The owner of the Chihuahua is my best friend here in Asheville, and I have a great time with her always, but I don't think she really likes camping as much as she at one point claimed to. We were all seated around the campfire (more accurately, the ring of stones where the camp fire would be, there was a burn ban in effect) sharing some laughs and a bottle of whiskey (full disclosure, I didn't have any of the whiskey because I have an immediate and tremendously painful reaction to alcohol, also citrus, tomatoes, caffeine, and all fruit other than pears and blueberries, but someone had a bottle of Jack Daniels and was passing it around) and all of a sudden my friend starts to sneeze.
And sneeze! She couldn't stop! Something up on that knob was really irking her. Unfortunately, my dog Hometeam was also present at the time, and Hometeam throws a fit when anyone sneezes. She's done this her entire life. She gets hysterical, barking and writhing and jumping up into the air. It's annoying, but by this point I've gotten used to it. In fact, if I'm around a dog and someone sneezes, and that dog doesn't go nuts, I wonder what's wrong with the dog, like maybe she's lost her hearing.

So every sneeze was accompanied by a great frenzy of barking, and then the Chihuahua, who was already on edge, just lost her mind. Eventually my friend gathered him up and they both retreated to the tent. That's when the cloud came and sat on us. So the rest of us went to our tents, maybe read a little bit of a book, and fell asleep. Someone did bother to set their alarm for 3am when the meteor shower was presumably at its peak, but later reported that there was still nothing to see.
At dawn, my friend was hovering above my tent, begging me to leave. "I can't take it any more!" She said. I'm fairly certain that she sneezed all night long, and then, when the cloud turned to rain sometime in the middle of the night, there had been some degree of precipitation within her tent. The rainfly had malfunctioned. We packed up and hiked down the mountain, drove the hour back into town, we both ate a bagel, went home and fell back asleep.

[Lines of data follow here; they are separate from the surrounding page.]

Relaxed point defects in Y3Pt2Ga9 (Immm)

Each is one defect in a periodic cell, named by the atoms that it adds and removes. Nearby atoms may have rearranged, and its site needn't be the most stable one. Unless it was free, the lattice is the bulk crystal's, which may come from another functional.

One interstitial H atom (Ga27HPt6Y9), relaxed in r2SCAN with the lattice free:
43
Lattice="-6.2541 5.0567 6.1176 -6.2541 -5.0567 6.1176 6.2541 5.0567 6.1176" pbc="T T T"
Ga -2.083 -1.216 2.037
Ga -2.083 1.281 2.134
Ga 2.08 2.365 4.396
Ga -2.083 2.063 4.685
Pt -4.076 -2.343 6.111
Ga -2.083 -0.401 6.111
Ga -6.177 0.394 6.111
Pt -4.244 2.366 6.111
Pt 0.078 2.366 6.111
Y -2.083 5.014 6.111
Ga -2.083 2.063 7.538
Ga -6.228 -2.17 7.604
Ga -6.246 2.365 7.826
Ga 2.08 2.365 7.826
Y -8.337 0.043 8.235
Ga -4.076 3.767 8.209
Ga -0.091 3.767 8.209
Ga -4.23 6.273 8.159
Ga 0.063 6.273 8.159
Y -4.175 -0.032 8.257
Ga -10.33 -1.29 10.131
Ga -6.345 -1.29 10.131
Ga -2.083 1.281 10.088
Y -6.245 5.025 10.083
Y 2.079 5.025 10.083
Y -2.083 5.099 10.104
Ga -2.083 -1.216 10.185
Ga -6.191 1.217 10.181
Ga -8.337 2.658 10.5
Ga 0.008 7.422 10.513
Ga -4.193 2.887 10.735
Ga 0.026 2.887 10.735
Y -4.152 0.015 12.229
Y -0.014 0.015 12.229
Pt -2.083 2.58 12.229
Pt -6.344 2.713 12.229
H -2.083 4.254 12.229
Ga -4.243 5.451 12.229
Pt -2.083 7.343 12.229
Ga -4.193 2.887 13.722
Ga -8.337 2.658 13.957
Y -6.245 5.025 14.375
Ga -4.23 6.273 16.299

Lately, everyone is using the Reyes filter on Instagram, you know the one that washes out all the colors and gives life a sort of muted, elegant minimalistic quality? Like this:
I keep trying it, I mean I like the idea of it, the idea that your entire house mind body soul car family pets attitude outlook future bedspread bookshelf  have been tidied up to within an inch of their lives and all that remains is air and a single succulent that sparks joy, and life is nothing but a clean white sink with a meticulously placed tube of face lotion with one of those incomprehensible names, you know- Pure as Driven Snow Body Polish in Jewelweed by Dry Goods & Provisions n' Things.

I'm not kidding around here, I WANT that; I'd enjoy the hell out of that existence. But I just, I don't know, I just can't keep up.

4 comments:

Stormy said...

Love this piece, love your pix. You are one of the few things that makes the internet worthwhile. What's cool is how you effortlessly & magically precipitate from little sprinkles of image and language to pure poetry.

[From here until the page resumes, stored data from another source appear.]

Relaxed structures: MnFePtNi

In MnFePtNi at 3 GPa, every Pt atom was replaced by Co or Pd. Each began in the structure of MnFePtNi, and the atoms and the lattice relaxed at 3 GPa within its symmetry.

MnFePtNi (Pmmm), at 3 GPa, spin-polarized, relaxed in PBEsol (VASP):
{"group": "Pmmm", "cell": {"a": 3.62, "b": 3.641, "c": 3.666}, "sites": [["Fe", "1a", 0, 0, 0], ["Mn", "1f", 0.5, 0.5, 0], ["Ni", "1g", 0, 0.5, 0.5], ["Pt", "1d", 0.5, 0, 0.5]]}

MnFePtNi (Pmmm), at 3 GPa, spin-polarized, relaxed in TPSS (VASP):
{"group": "Pmmm", "cell": {"a": 3.647, "b": 3.678, "c": 3.694}, "sites": [["Fe", "1c", 0, 0, 0.5], ["Mn", "1h", 0.5, 0.5, 0.5], ["Ni", "1e", 0, 0.5, 0], ["Pt", "1b", 0.5, 0, 0]]}

MnFeCoNi (Pmmm), at 3 GPa, spin-polarized, relaxed in PBEsol (VASP):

Mom Starting From Scratch said...

What if we took pics of things like our unmade beds, or the pile of STUFF on the counter that nobody wants to deal with, or the too full garbage can under the kitchen sink, or a video of the sarcastic and impatient responses we made rather than the mature, wise, and kind one, and then ran it through the Reyes filter? Somehow, I don't think we'd get quite as many *likes*. Then again, maybe we would.

meg bird said...

"I keep trying it, I mean I like the idea of it, the idea that your entire house mind body soul car family pets attitude outlook future bedspread bookshelf have been tidied up to within an inch of their lives and all that remains is air and a single succulent that sparks joy, and life is nothing but a clean white sink with a meticulously placed tube of face lotion with one of those incomprehensible names, you know- Pure as Driven Snow Body Polish in Jewelweed by Dry Goods & Provisions n' Things. "

HAHAHA! This is why I will follow you and your words forever!

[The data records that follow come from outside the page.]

Relaxed structures from a DFT study of a 3-layer stack of GaS in AbbA CaaC AbbA stacking; sites lettered from the bottom, anions in capitals

They can include metastable forms, forms that only their symmetry keeps from distorting, and reference structures, such as a clean host or a free molecule. Many lattices were held, and may come from another functional.

A free-standing sheet (6 Ga and 6 S atoms), relaxed in r2SCAN+rVV10:
12
Lattice="3.0972 -1.7882 0 3.0972 1.7882 0 0 0 35" pbc="T T F"
S 0 0 7.428
Ga 2.065 0 8.504
Ga 2.065 0 10.942
S 0 0 12.017
S 4.13 0 15.206
Ga 0 0 16.281
Ga 0 0 18.719
S 4.13 0 19.794
S 0 0 22.983
Ga 2.065 0 24.058
Ga 2.065 0 26.496
S 0 0 27.572

A free-standing sheet (6 Ga and 6 S atoms), relaxed in rev-vdW-DF2:
12
Lattice="3.1181 -1.8002 0 3.1181 1.8002 0 0 0 35" pbc="T T F"
S 0 0 7.41
Ga 2.079 0 8.503
Ga 2.079 0 10.956
S 0 0 12.05
S 4.157 0 15.179
Ga 0 0 16.273
Ga 0 0 18.727
S 4.157 0 19.821
S 0 0 22.95
Ga 2.079 0 24.044
Ga 2.079 0 26.497
S 0 0 27.59

A free-standing sheet (6 Ga and 6 S atoms), relaxed in optB86b-vdW:
12
Lattice="3.1107 -1.796 0 3.1107 1.796 0 0 0 35" pbc="T T F"
S 0 0 7.412
Ga 2.074 0 8.508
Ga 2.074 0 10.958
S 0 0 12.053
S 4.148 0 15.179
Ga 0 0 16.275
Ga 0 0 18.725
S 4.148 0 19.821
S 0 0 22.947
Ga 2.074 0 24.042
Ga 2.074 0 26.492
S 0 0 27.588

A free-standing sheet (6 Ga and 6 S atoms), relaxed in LDA:
12
Lattice="3.059 -1.7661 0 3.059 1.7661 0 0 0 35" pbc="T T F"
S 0 0 7.619
Ga 2.039 0 8.702
Ga 2.039 0 11.111
S 0 0 12.195
S 4.079 0 15.211
Ga 0 0 16.295
Ga 0 0 18.705
S 4.079 0 19.789
S 0 0 22.805
Ga 2.039 0 23.889
Ga 2.039 0 26.298
S 0 0 27.381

Also, please tell your friend to try Flonase. You used to need a prescription, but they just recently made it available over the counter and it is seriously the ONLY thing that helps my allergies. I used to take pills but they'd just wear off and I could never go camping because of allergies. until Flonase. I sound like a commercial. But I'm really just completely empathetic to allergies and want to help anyone I can!

Stacy Monaghan said...

Love this post! It's kind of like a picture of the unmade bed without a filter... it's easy to just say you were sitting around a campfire and we could imagine the rest. But the honesty makes it even better!